Exercise passage
# # # #

Savory Cheese and Chive Biscuits - Everyday Food with Sarah Carey




9 Tips for Baking the Best Biscuits Ever

November  2015

 


Flaky, buttery, tender homemade biscuits are delicious for breakfast with butter and preserves or honey. Enjoy a hearty brunch of biscuits with sausage gravy and fried eggs. Or serve biscuits as cocktail sandwiches, with thin shavings of ham and a dab of mustard. Sweet or savory, you just can’t go wrong.
Biscuits have only a few ingredients and are so simple to make. The way you handle the dough makes all the difference. Follow these tips for a foolproof batch of light and flaky biscuits.
• Always start with well-chilled butter when mixing, and work quickly to keep it from melting. If the butter starts to soften while you are cutting it into the dry ingredients, chill the mixture in the freezer for about 10 minutes before proceeding.
• Don’t overmix the ingredients — or overwork the dough. Both mistakes can result in tough biscuits. In fact, the butter should remain in small pieces (rather than be mixed to the point of creaminess).
• Bake the biscuits in a hot oven — 400 degrees or higher. This ensures that the bits of butter melt quickly, creating the steam that lifts the dough and adds height to the flaky layers.
• If you plan to serve biscuits to guests in the morning, you can mix the dry ingredients with the butter and chill overnight, and then add the buttermilk and mix the dough the next morning.






Southern chef and cookbook author Scott Peacock is famous for his airy, flaky, tender buttermilk biscuits. Here are his tips for transcendent biscuits:
Tip 1:  Always measure the flour after sifting it, not before.

# # # #

According to the biscuit baking tips, how long should the mixture chill in the freezer if the butter starts to soften while you are cutting it into the dry ingredients?

Given data
# # # #

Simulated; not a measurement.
{"formula": "Zr2WO4(PO4)2", "space_group": "Pbcn", "property": "point defect", "of": {"defect": "interstitial H"}, "method": {"name": "DD-RSH-CAM supercell at one k-point, with the atoms held where r²SCAN left them after a search in PBEsol, and corrected for its size", "program": "VASP 6.6.1, with our DFT code for the band gap and the permittivities, and pydefect 0.10.1 for the correction"}, "notes": ["Charges from +1 to −1 were calculated, in a supercell of 68 atoms whose images lie 9.2 Å apart. There, at one mean-value k-point, away from Γ, VASP relaxed eleven defect structures with PBEsol, and then, with r²SCAN, the best at each charge that the defect held. A relaxation stops, often at its first step in the second functional, once it is predicted to gain under 4 meV more in the first or 8 meV in the second, and that gain is counted. One that runs out of steps may have up to 50 meV left. The size correction (after Kumagai and Oba) uses a static permittivity of 8.0 to 9.4 by axis.", "Only its likeliest places were calculated, so a lower one may have been missed. Only the nearest neighbours are listed, so longer bonds may be left out.", "The remaining notes are on the crystal's structure and ground state.", "In a wide-gap oxide of Ti, V, Nb, Ta, Mo or W, the gap in r²SCAN is typically 0 to 15% below the measured edge of absorption, by our tests."], "caution": "Some of these results are doubtful; see the notes after them.", "values": {"host_band_gap_eV": 7.57, "stable_charges": [1, -1], "transition_levels": [{"charges": "+1/-1", "above_valence_band_eV": 5.81, "below_conduction_band_eV": 1.77}]}, "structure": {"cell": {"a": 12.385, "b": 9.23, "c": 9.407}, "sites": [["Zr", "8d", 0.1307, 0.226, 0.0479], ["W", "4c", 0, 0.5384, 0.25], ["P", "8d", 0.1433, 0.1169, 0.3947], ["O", "8d", 0.0279, 0.1698, 0.4168], ["O", "8d", 0.0701, 0.3503, 0.8727], ["O", "8d", 0.0939, 0.4263, 0.1602], ["O", "8d", 0.1517, 0.0449, 0.9289], ["O", "8d", 0.1764, 0.1412, 0.239], ["O", "8d", 0.2192, 0.2008, 0.4935]], "relaxed_in": "r²SCAN", "starting_structure": "a calculated one from the Materials Project"}, "ground_state": {"method": "r²SCAN", "program": "our DFT code", "energy_above_hull_meV_per_atom": 5, "magnetic_order": "none"}, "notes_on_the_results": {"notes": ["VASP then ran DD-RSH-CAM on four of the defect's structures and on the perfect cell, with the atoms held. Those are the states that were stable in r²SCAN or might become so, and the hybrid hasn't tested any other charge. The valence-band top is the perfect cell's highest level, moved by r²SCAN's step from its k-point to the true top, and the gap of 7.6 eV is DD-RSH-CAM's by our DFT code. These values leave out spin–orbit coupling, which narrows the ground state's gap by 0.02 eV. DD-RSH-CAM's share of exact exchange falls from 100% at short range to 33% at long range, which is the inverse of the crystal's electronic permittivity, and is half way between at 0.4 Å. Where a band edge is made of d levels whose shell isn't full, DD-RSH-CAM's gap can be far too wide: by 1 to 3 eV in the monoxides from MnO to NiO (Liu et al., 2020, J. Phys.: Condens. Matter 32, 015502). In our tests it is 0.7 eV too wide in TiO₂, whose shell is empty, and in LiCoO₂, whose cobalt has no moment, it is 6.5 eV where HSE06 gives 4.2.", "As the Fermi level rises through the gap, the defect's charge goes from +1 to −1. (+1/−1) lies 5.81 eV above the valence-band top and 1.77 eV below the conduction-band bottom. It takes more than one electron at once (negative U), and there the charge 0 lies 0.10 eV higher.", "Counting from the valence-band top, the study from r²SCAN's energies, in HSE06's gap of 5.3 eV, has (+1/0) at 3.90 eV; (0/−1) unsettled at 4.25 eV. That puts (+1/0) 1.38 eV below HSE06's conduction-band bottom. That study's energy at a charge of 0 isn't plain r²SCAN's, whose self-interaction tends to spread a carrier. The trapped electron's energy is taken from its orbital, as calculated in the same structure without that carrier.", "At a charge of +1, it has 1 O at 1.01 Å. At a charge of −1, it has 1 W at 1.72 Å.", "At a charge of −1, DD-RSH-CAM leaves a force of 0.8 eV/Å, net of any in the perfect cell, on an atom, so that state might gain up to some tenths of an eV by relaxing. With self-interaction taken out, the study in r²SCAN traps an electron 1.38 eV from the conduction-band bottom, at a charge of 0. Methods can differ by half an eV or more on such a carrier, even on one structure."], "on_the_method": {"known_error": "This sort of defect wasn't checked systematically, but donors' levels deeper than 0.1 eV were 0.4 eV from measured ones on average, and anion vacancies' 0.2 eV."}}, "run_times": {"this_property": ["Our DFT code, r²SCAN DFPT permittivity and Born charges with their ground state (68 atoms, 8 k-points, further k-points of its own for the field's response): 80 s on 16 vCPUs (Intel Xeon).", "Our DFT code, RPA@r²SCAN dielectric matrix at one q-point with its ground state (68 atoms, 1 k-point, 4,486 empty bands, 100 eV screening cutoff): 9.8 min on 16 vCPUs (AMD EPYC).", "Our DFT code, DD-RSH-CAM single point (68 atoms, 4 k-points): 4.7 min on 32 vCPUs (AMD EPYC).", "Our DFT code, DD-RSH-CAM's screened stand-in single point with band energies (68 atoms, 4 k-points, bands at 3 k-points): 6.2 min on 32 vCPUs (Intel Xeon).", "Our DFT code, HSE06 single point with band energies (68 atoms, 4 k-points, bands at 3 k-points): 6.5 min on 32 vCPUs (AMD EPYC).", "Our DFT code, r²SCAN single point with band energies (68 atoms, 24 k-points, bands at 4 k-points): 24 s on 16 vCPUs (AMD EPYC).", "Our DFT code, r²SCAN DFPT Γ-point phonons, permittivity and Born charges with their ground state (68 atoms, 8 k-points, further k-points of its own for the field's response): 4.9 min on 16 vCPUs (AMD EPYC).", "pydefect, finite-size charge corrections, 21 runs: 2 to 4 s each on 4 vCPUs (AMD EPYC), summing to 60 s.", "Its runs, timed or not, include those on the perfect crystal, and the semilocal search for the defect's structures."]}}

# # # #

Task output
About 10 minutes.